Moore Threads follows a fabless model. It keeps GPU architecture, chip design, board design, and system validation in house, while outsourcing wafer manufacturing, packaging, testing, and board assembly to specialist partners. The company generates revenue from GPU cards, AI all-in-one systems, and intelligent computing clusters, and it sells through both direct sales and distributors. In 2025, direct sales accounted for 72.86% of revenue, distributors for 27.14%, and 99.87% of revenue came from China.
- Cloud AI infrastructure is the core business.
Moore Threads has moved beyond selling standalone chips and now focuses on cloud-side AI compute products such as training and inference cards, integrated servers, and large clusters. In 2025, cloud products generated RMB 1.461 billion of revenue, equal to about 97.0% of total revenue. That makes the company’s commercial model heavily tied to AI infrastructure build-outs, large model training, inference workloads, and related data center demand.
- The second pillar is enterprise graphics and metacomputing.
Moore Threads uses the same GPU base to serve cloud desktops, real-time rendering, digital twins, and professional visualization. The MTT S3000 is positioned around graphics rendering, video processing, and deep learning, and the annual report highlights cloud desktop and cloud rendering as established deployment areas. This broadens the addressable market beyond pure AI training and gives the company a more diversified usage profile than an AI-only accelerator vendor.
- Edge and terminal products are strategic, but still small.
The company is also building products for edge AI and end devices, including AI notebooks and intelligent modules. Management describes this layer as a heterogeneous stack that combines GPU, CPU, NPU, and VPU resources for local AI workloads. Financially, the segment is still early. Edge and terminal products contributed roughly 1.7% of 2025 revenue, so the investment case still depends far more on cloud infrastructure than on client devices.
- Software is a key part of the moat.
Moore Threads has built its own MUSA architecture and software stack, with support that spans AI acceleration, graphics rendering, video processing, and scientific computing. It has also extended that stack from chips to boards to clusters. In practice, this means Moore Threads is selling a domestic compute platform, not only a GPU chip, which matters in China’s market where software compatibility and cluster orchestration are as important as raw silicon performance.

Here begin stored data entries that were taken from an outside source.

Computed values

| Formula | System | Method | Density of electronic states g(E) within roughly 0.4 eV on either side of the Fermi level [states/eV per atom] | Spin polarization around the Fermi energy [%] | net spin magnetic moment per cell [Bohr magnetons] | Largest single-site spin moment (m$_{max}$) [Bohr magnetons] |
|---|---|---|---|---|---|---|
| orthorhombic MnNiGe | neutral Ni vacancy defect (VNi), 24-atom cell | r2SCAN meta-GGA | 0.460 | -13.57 | 26.84 | 3.760 |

| Formula | Case | Method | Remark | Result |
|---|---|---|---|---|
| HfSnO4 | (001) film, about 10 Å thick (on the ordered crystal's own axes), with Se for the outermost O | rev-vdW-DF2 | - | ionization energy 6.55 eV |
| Ta2Te2Se | point defect V_{Te} (q = 0) (site 1 of 2) in a sheet, 30-atom host supercell, chemical potentials taken from the elemental phases | HSE06 | doubtful: it includes the strain energy of another functional's geometry | defect formation energy 2.65 eV |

Within PBE0@PBE, the (0 0 1) surface of scheelite lanthanum niobate (thickness t = 5.7 Å) is found to have a calculated smallest direct gap of 6.977 eV. Experiment gives bulk LaNbO4 (monoclinic fergusonite, C2/c) a band gap of 4.35 eV (powder, UV-vis diffuse reflectance). The (0 1 0) surface of NaLiSb$_2$Se$_4$ (space group Cm) (thickness t = 5.7 Å) was studied in GGA-PBEsol, where its calculated smallest direct gap equals 0.557 eV. A (11-20) film of GaAl2Sb3 (about 9 Å thick ({110} on the underlying cubic axes), with P for the outermost Sb) was studied in HSE06@PBE, where its calculated smallest direct gap equals 1.212 eV. In2Ga2SSe3 (space group Cm) was studied in PBE+D3(BJ), where its calculated smallest direct gap equals 0.575 eV. Within GGA-PBE, the (1 1 0) surface of Ba$_2$S$_3$ (space group I4$_1$md) (thickness t = 8.6 Å) is found to have a calculated smallest direct gap of 2.177 eV. The (0001) surface of potassium phosphide (space group P6$_3$/mmc) (thickness t = 5.1 Å) was studied in HSE06@PBE, where its calculated smallest direct gap equals 0.857 eV. The (11$\bar{2}$0) surface of Ga$_2$NAs (space group R3m) (thickness t = 7.2 Å) was studied in PBE+D3(BJ), where its calculated smallest direct gap equals 0.807 eV. Within GGA-PBEsol, the (0 0 1) surface of BaAg$_2$TiSe$_4$ (space group I222) (thickness t = 8.4 Å) is found to have a calculated smallest direct gap of 1.204 eV. chalcopyrite MgSnAs$_2$ (space group I$\bar{4}$2d) was studied in PBEsol+D3(BJ), where its calculated smallest direct gap equals 0.367 eV. The (0 0 1) surface of SC16 aluminum arsenide (thickness t = 10.4 Å) was studied in GGA-PBEsol, where its calculated smallest direct gap equals 1.375 eV. When bulk AlAs (zincblende, F-43m) is measured, the smallest direct gap is 3.14 eV (300 K, transmission). The (1 0 0) surface of Zn$_3$O$_2$S (space group Imm2) (thickness t = 7.0 Å) was studied in HSE06@PBE, where its calculated smallest direct gap equals 3.244 eV. The (11$\bar{2}$0) surface of Ga$_2$AlN$_3$ (space group P3m1) (thickness t = 9.5 Å) was studied in PBE0@PBE, where its calculated smallest direct gap equals 3.925 eV. As measured, Ga2AlN3 (alloy, P63mc) has a band gap of 4.09 eV (film, photoluminescence peak). Within GGA-PBE, the (11$\bar{2}$0) surface of MgZnO$_2$ (space group P3m1) (thickness t = 8.2 Å) is found to have a calculated smallest direct gap of 2.085 eV. In experiments on MgZnO2 (alloy, P63mc), the band gap is 4.5 eV (film). MoWTe$_4$ (space group C2/m) was studied in PBE0@PBE, where its calculated smallest direct gap equals 2.014 eV. A nanosheet of Ti$_4$N$_4$Cl$_3$Br (space group Fmm2) (number of layers: 2) was studied in PBE0, where its calculated smallest direct gap equals 2.132 eV. Within HSE06@PBE, arsenic trisulfide (space group P$\bar{1}$) is found to have a calculated smallest direct gap of 2.647 eV. When As2S3 (phase not stated) is measured, the smallest direct gap is 2.8 eV (single crystal, absorption). The (1 0 0) surface of Ag$_2$GeS$_3$ (space group Cmc2$_1$) (thickness t = 5.8 Å) was studied in GGA-PBEsol, where its calculated smallest direct gap equals 1.545 eV. Experiment gives bulk Ag2GeS3 (Cmc21) a smallest direct gap of 2.13 eV (powder, UV-vis diffuse reflectance). Within HSE06@PBE, the (11-20) surface of wurtzite ZnS (space group P63mc) (7.6 Å film) is found to have a calculated smallest direct gap of 3.932 eV. Measurements on bulk ZnS (2H, P63mc) find a band gap of 3.91 eV (2 K, gap at Gamma). The (11$\bar{2}$0) surface of InGaN$_2$ (space group P3m1) (thickness t = 6.7 Å) was studied in HSE06@PBE, where its calculated smallest direct gap equals 1.836 eV. As measured, In0.5Ga0.5N (alloy, wurtzite, P63mc) has a band gap of 1.75 eV (film, 295 K, optical absorption). Within GGA-PBE, the (11$\bar{2}$0) surface of MgCdSSe (space group P3m1) (thickness t = 8.4 Å) is found to have a calculated smallest direct gap of 2.130 eV. Within PBE0@PBE, BiSbSe$_2$Te (space group C2/m) is found to have a calculated smallest direct gap of 1.113 eV. When BiSbSe2Te (tetradymite solid solution, R-3m) is measured, the band gap is 0.3 eV (77 K, scanning tunneling spectroscopy). The (110) surface of zinc-blende GaP (space group F-43m) (5.8 Å film) was studied in PBE0@PBE, where its calculated smallest direct gap equals 2.290 eV. Experimentally, bulk GaP (F-43m) has a smallest direct gap of 2.76 eV (300 K). Within PBE+D3(BJ), the (11$\bar{2}$0) surface of Sn$_2$GeSi (space group R3m) (8.4 Å thick hydrogen-passivated film) is found to have a calculated smallest direct gap of 0.978 eV. Within GGA-PBEsol, the (10-10) surface of wurtzite CdS (space group P63mc) (10.7 Å film) is found to have a calculated smallest direct gap of 1.434 eV. As measured, bulk CdS (wurtzite, P63mc) has a band gap of 2.5 eV. Within HSE06 hybrid DFT, InSc$_2$N$_3$ (space group P3m1) is found to have a calculated smallest direct gap of 2.892 eV. Within HSE06@PBE, the (11-20) surface of CuPt-ordered In2PAs (space group R3m) (4.2 Å film) is found to have a calculated smallest direct gap of 2.332 eV. Within HSEsol, a sheet of TaReS4 (space group Pm) (3 layers) is found to have a calculated smallest direct gap of 1.900 eV. The (0 1 0) surface of monoclinic zirconia (thickness t = 10.4 Å) was studied in HSE06@PBE, where its calculated smallest direct gap equals 3.412 eV. Experimentally, bulk ZrO2 (monoclinic, P21/c) has a smallest direct gap of 5.3 eV (electron energy loss spectroscopy). Within HSE06@PBE, zirconium germanate (space group Cmmm) is found to have a calculated smallest direct gap of 3.239 eV. Within PBE0@PBE, a nanosheet of Pb$_3$SnI$_8$ (space group P2/m) (number of layers: 2) (remark: doubtful: the step to a band edge, which was taken from another method's bands, may not hold here) is found to have a calculated smallest direct gap of 3.553 eV. Within r²SCAN+rVV10, a nanosheet of WMoSe$_4$ (space group Pmmn) (number of layers: 2) is found to have a calculated smallest direct gap of 1.446 eV. Experiment gives bulk WMoSe4 (alloy, P63/mmc) a smallest direct gap of 1.6 eV (80 K, reflectance). Within HSEsol, the (11-20) surface of CsNaF2 (space group R-3m) (3.8 Å film) is found to have a calculated smallest direct gap of 6.314 eV.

Moore Threads’ market position comes from breadth. In its 2025 annual report, the company says it is one of the few domestic vendors already shipping full-function GPUs at commercial scale. By the end of 2025, it had released five GPU architectures spanning cloud, edge, and terminal use cases. The same report says its MTT S5000 sits in the first tier for domestic AI infrastructure and that Moore Threads has already commercialized thousand-card and ten-thousand-card clusters, with the Huagang architecture designed for clusters above 100,000 cards. That places Moore Threads in a stronger position than many local peers on product range, software depth, and cluster delivery.
The latest numbers support that positioning. In Q1 2026, revenue rose 155.35% year over year to RMB 737.6 million and net profit turned positive at RMB 29.4 million. For now, that looks like early proof that Moore Threads’ cloud-first business model is translating into real commercial scale.